Viscosity and confinement in magnetized plasma

TL;DR

This paper introduces a scalar viscosity approach in magnetized plasma, solving force density equations to reveal the relationship between viscosity and confinement phenomena, including transport barriers and pedestals.

Contribution

It proposes a novel scalar viscosity method and applies it to solve neoclassical force equations, providing insights into plasma confinement and transport phenomena.

Findings

High viscosity solutions are physically valid.

A clear link between viscosity and confinement modes is established.

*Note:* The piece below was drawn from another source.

Calculated properties

As measured, Cu2La (P6/mmm) at ambient pressure has a volume of 20.76 Å³/atom (diffraction). Within GGA-PBEsol, Cu2La in P6/mmm, No. 191 (under an applied pressure of 4.5 GPa) is found to have an atomic volume of 18.6 Å3/atom.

Gyroviscous effects are negligible compared to collisional viscosity.

Abstract

An alternative to the Braginskii decomposition is proposed, one rooted in treating the viscosity as a scalar quantity in a coordinate-free representation. With appropriate application to the rate-of-shear tensor, one may solve the neoclassical force density equations for its undetermined velocity dependence, as well as the radial and poloidal profiles mentioned in [R. W. Johnson, Phys. Plasmas, under review], using an improved poloidal expansion. The pseudoplastic behavior of magnetized plasma is again obtained, and the high viscosity solution is determined to be physical. A clear relationship between confinement mode and viscosity is observed, indicating a physical origin for transport barriers, pedestals, and other phenomena. The gyroviscous contribution is found to be an effect on the order of one one-thousandth of one percent of the dominant collisional viscosity.